Arch Linux is a newer distro that caters to the same markets as Gentoo and Slackware, taking the best features of each distro and wrapping them up in a nice package with sensible defaults. Arch offers BSD-style init scripts, i686-optimized binary packages of the latest stable software releases, and an impressive package management system that resolves library dependencies (unlike Slackware’s) and synchronizes its database with the frequently-updated software database at the Arch website.

A while back when I thought Linux would be a good match for me I installed Mandrake. It installed without a hitch, recognized most of my hardware. I used the same computer with a hard drive swap tray which work very well.

If you want to use it for a server, try Debian.

I’m a Mandrake bigot, but if you are looking for a server that won’t run a window environment, I’d go with Debian or one of the BSD flavors. Gentoo is good, but do you really need to compile everything for a home server?

Mandrake, Red Hat and SuSE would work fine, but Debian and the BSD flavors have the advantage of robust, text-based package tools.

If you have a smallish disk drive, maybe look at one of the minimalist distros like Peanut Linux or Vector Linux (both available from their home page or ibiblio.org).

You might want to take a peek at ibiblio’s distribution page, anyway. Their are several distributions designed for what you are looking to do.

Thanks for all the replies thus far.

To expand, I’ve been using linux webservers since 1997, but they’ve all been hosted elsewhere, at the high-tech datacenter/dude’s basement or whatever. I installed Red Hat 7.3 dual boot on a PC a year or two ago, but never used it and erased it soon thereafter.

This little project of mine will definitely be a “server”. I already accomplish everything I want to do at home with an XP server, but to me it makes more sense to do all this stuff with linux, and any proficiency I gain with linux is gravy which will also likely help me with my business. Plus it scratches my geek itch to have 5 computers on my home network (plus tivo and xbox), with only two people living here.

I don’t understand the difference between *BSD and linux. It’s all bash to me. I’ve gone through many web hosts using anything from Solaris to SuSE to FreeBSD, but they all look alike since my only interaction is bash and ftp. I currently lease a managed FreeBSD server which I have root access to, and I have used the ports to install things on there like ImageMagick when I didn’t want to bother my tech guys.

What does it mean to be “BSD-Like”? Is it all about the “ports”? I thought I read on slashdot a while ago that FreeBSD was dead? If not, is there any reason NOT to use it? I want the knowledge I gain to be useful in the future, and if BSD is too much of a separate entity from linux, that’s probably enough reason in and of itself.

If you’re dead-set on a Linux distribution, I recommend Debian. It has excellent package management with apt-get. If you just want a good *nix server, I recommend FreeBSD.

*BSD is far from dead; it’s open-source, and there’s no reason not to expect development to continue on it as long as there’s interest in an open-source distribution of Unix. The difference between FreeBSD and Linux is that they’re completely different kernels; FreeBSD is derived from the Berkeley Software Distribution, which was the Unix distribution developed at the University of California at Berkeley. Linux is a Unix clone written from scratch by Linus Torvalds.

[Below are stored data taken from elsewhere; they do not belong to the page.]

Relaxed structures: I4/mmm Y2BiO2(001) on Fd-3m HfMo2(100)

2 cells of Y2BiO2(001) on 1 of HfMo2(100), with [110] along [011]; the film is strained by −2.3% and −2.3% in the plane and +1.9% along its normal. The learned potential PET-MAD placed the film on the substrate, for up to three pairs of terminations. DFT then relaxed up to 6 Å on each side of the interface, with the rest of the substrate held and the rest of the film rigid, and the same atoms of each slab alone.

The interface (4 Bi, 7 Hf, 14 Mo, 8 O and 8 Y atoms), relaxed in r2SCAN+rVV10:
41
Lattice="5.3282 0 0 0 5.3282 0 0 0 38.4" pbc="T T F"
Mo 2.673 1.129 7.011
Mo 2.672 4.164 6.991
Hf 0.011 0.002 7.865
Mo 1.333 2.67 8.722
Mo 4.009 2.666 8.724
Hf 2.67 5.327 9.708
Mo 0.003 1.328 10.6
Mo 0.003 3.996 10.606
Hf 2.665 2.665 11.549
Mo 1.332 0 12.485
Mo 3.996 0 12.485
Hf 0 2.664 13.427
Mo 2.659 1.341 14.349
Mo 2.659 3.988 14.349
Hf 5.324 0.001 15.29
Mo 1.304 2.664 16.262
Mo 3.982 2.664 16.266
Hf 2.649 0 17.086
Mo 5.296 1.223 18.113
Mo 5.296 4.102 18.113
Hf 2.594 2.663 18.839
Bi 2.142 5.327 20.1
Bi 5.005 2.662 20.602
Y 2.3 2.661 22.632
Y 4.984 5.325 22.617
O 0.975 1.322 23.749
O 3.637 1.322 23.725
O 0.975 4 23.749
O 3.637 4 23.725
Y 4.965 2.661 24.894
Y 2.312 5.325 24.907
Bi 2.306 2.661 27.068
Bi 4.97 5.325 27.068
Y 4.971 2.661 29.175
Y 2.306 5.325 29.175
O 0.974 1.327 30.417
O 3.641 1.33 30.416
O 0.977 3.994 30.416
O 3.638 3.991 30.417
Y 2.308 2.66 31.446
Y 4.972 5.324 31.446

The strained slab of I4/mmm Y2BiO2(001) alone (4 Bi, 8 O and 8 Y atoms), relaxed in r2SCAN+rVV10:
20
Lattice="5.3282 0 0 0 5.3282 0 0 0 25.6" pbc="T T F"
Bi 0.022 2.663 7.098
Bi 1.927 5.327 7.106
Y 2.29 2.659 9.615
Y 4.984 5.323 9.615
O 3.637 1.327 10.74
O 3.637 3.991 10.74
O 0.973 1.328 10.775
O 0.973 3.991 10.775
Y 4.96 2.659 11.887
Y 2.314 5.324 11.886
Bi 2.305 2.659 14.117
Bi 4.969 5.323 14.117
Y 4.97 2.659 16.224
Y 2.305 5.323 16.224
O 0.973 1.325 17.465
O 3.64 1.328 17.464
O 0.976 3.992 17.464
O 3.637 3.989 17.465
Y 2.306 2.658 18.494
Y 4.971 5.322 18.494

The interface (4 Bi, 7 Hf, 14 Mo, 8 O and 8 Y atoms), relaxed in r2SCAN+rVV10:
41
Lattice="5.3282 0 0 0 5.3282 0 0 0 38.4" pbc="T T F"
Mo 2.658 1.357 6.907
Hf 0.003 0.067 7.676
Mo 3.989 2.65 8.416
Mo 1.343 2.651 8.42
Hf 2.667 0.009 9.389
Mo 0.002 1.338 10.35
Mo 0.002 3.992 10.278
Hf 2.663 2.676 11.258
Mo 1.332 0 12.184
Mo 3.996 0 12.184
Hf 0 2.664 13.126
Mo 2.665 1.325 14.079
Mo 2.667 3.996 14.059
Hf 5.312 5.319 15.006
Mo 1.319 2.658 15.906
Mo 3.991 2.659 15.949
Hf 2.613 5.319 16.844
Mo 5.266 1.329 17.838
Mo 5.269 3.987 17.833
Hf 2.626 2.658 18.614
Mo 1.132 5.327 19.656
Bi 3.729 5.323 20.03
Bi 0.374 2.663 20.611
Y 3.015 2.675 22.728
Y 0.358 0.01 22.786
O 1.695 1.348 23.853
O 4.335 1.349 23.854
O 1.696 4.002 23.854
O 4.335 4 23.854
Y 3.019 0.011 25.032
Y 0.351 2.675 25.023
Bi 0.355 0.011 27.178
Bi 3.019 2.675 27.178
Y 3.02 0.012 29.285
Y 0.356 2.676 29.285
O 1.687 1.342 30.526
O 4.354 1.345 30.525
O 1.69 4.009 30.525
O 4.351 4.006 30.526
Y 0.357 0.011 31.555
Y 3.021 2.675 31.555

The interface (4 Bi, 7 Hf, 14 Mo, 8 O and 8 Y atoms), relaxed in r2SCAN+rVV10:
41
Lattice="5.3282 0 0 0 5.3282 0 0 0 40.32" pbc="T T F"
Mo 2.672 4.164 7.334
Mo 2.673 1.129 7.354
Hf 0.011 0.002 8.208
Mo 1.333 2.67 9.064
Mo 4.009 2.666 9.067
Hf 2.67 5.327 10.051
Mo 0.003 1.328 10.943
Mo 0.003 3.996 10.949
Hf 2.665 2.665 11.892
Mo 1.332 0 12.828
Mo 3.996 0 12.828
Hf 0 2.664 13.77
Mo 2.664 1.331 14.698
Mo 2.664 4 14.699
Hf 0.001 0.001 15.66
Mo 1.314 2.666 16.56
Mo 4.017 2.666 16.558
Hf 2.666 0.003 17.486
Mo 0.003 1.264 18.536
Mo 0.002 4.071 18.535
Hf 2.671 2.668 19.04
Y 2.685 0.007 21.459
Y 0.017 2.672 21.561
O 1.367 1.329 22.63
O 4 1.329 22.633
O 1.367 4.014 22.63
O 4 4.014 22.634
Y 0.02 0.008 23.772
Y 2.682 2.671 23.786
Bi 2.683 0.008 26.044
Bi 0.019 2.672 26.044
Y 0.014 0.007 28.295
Y 2.678 2.671 28.295
O 1.349 1.338 29.407
O 4.013 1.339 29.407
O 1.349 4.003 29.407
O 4.014 4.002 29.407
Y 2.682 0.007 30.575
Y 0.018 2.671 30.575
Bi 0.015 0.011 33.035
Bi 2.679 2.675 33.035

The strained slab of I4/mmm Y2BiO2(001) alone (4 Bi, 8 O and 8 Y atoms), relaxed in r2SCAN+rVV10:
20
Lattice="5.3282 0 0 0 5.3282 0 0 0 25.6" pbc="T T F"
Y 2.688 0.013 7.108
Y 0.024 2.677 7.107
O 1.356 1.344 8.147
O 4.02 1.345 8.147
O 1.356 4.008 8.147
O 4.02 4.008 8.147
Y 0.023 0.012 9.385
Y 2.687 2.676 9.386
Bi 2.686 0.012 11.495
Bi 0.022 2.676 11.495
Y 0.017 0.01 13.745
Y 2.681 2.675 13.745
O 1.352 1.342 14.857
O 4.016 1.343 14.857
O 1.352 4.007 14.857
O 4.016 4.006 14.857
Y 2.685 0.01 16.025
Y 0.021 2.674 16.025
Bi 0.017 0.015 18.485
Bi 2.681 2.679 18.485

They also have different communities and different philosophies. The BSDs are all strongly focused on security and stability before anything else, and they are very highly respected in this regard; Linux kernel development seems to prefer including the latest, greatest features and then ironing out the kinks later, which makes it more exciting and is one reason it’s better known than the BSDs these days.

FreeBSD has app compatibility with Linux, and there isn’t any reason not to use it. They’re both Unix/Unix-like systems, so they work very similarly. Either would be a good choice.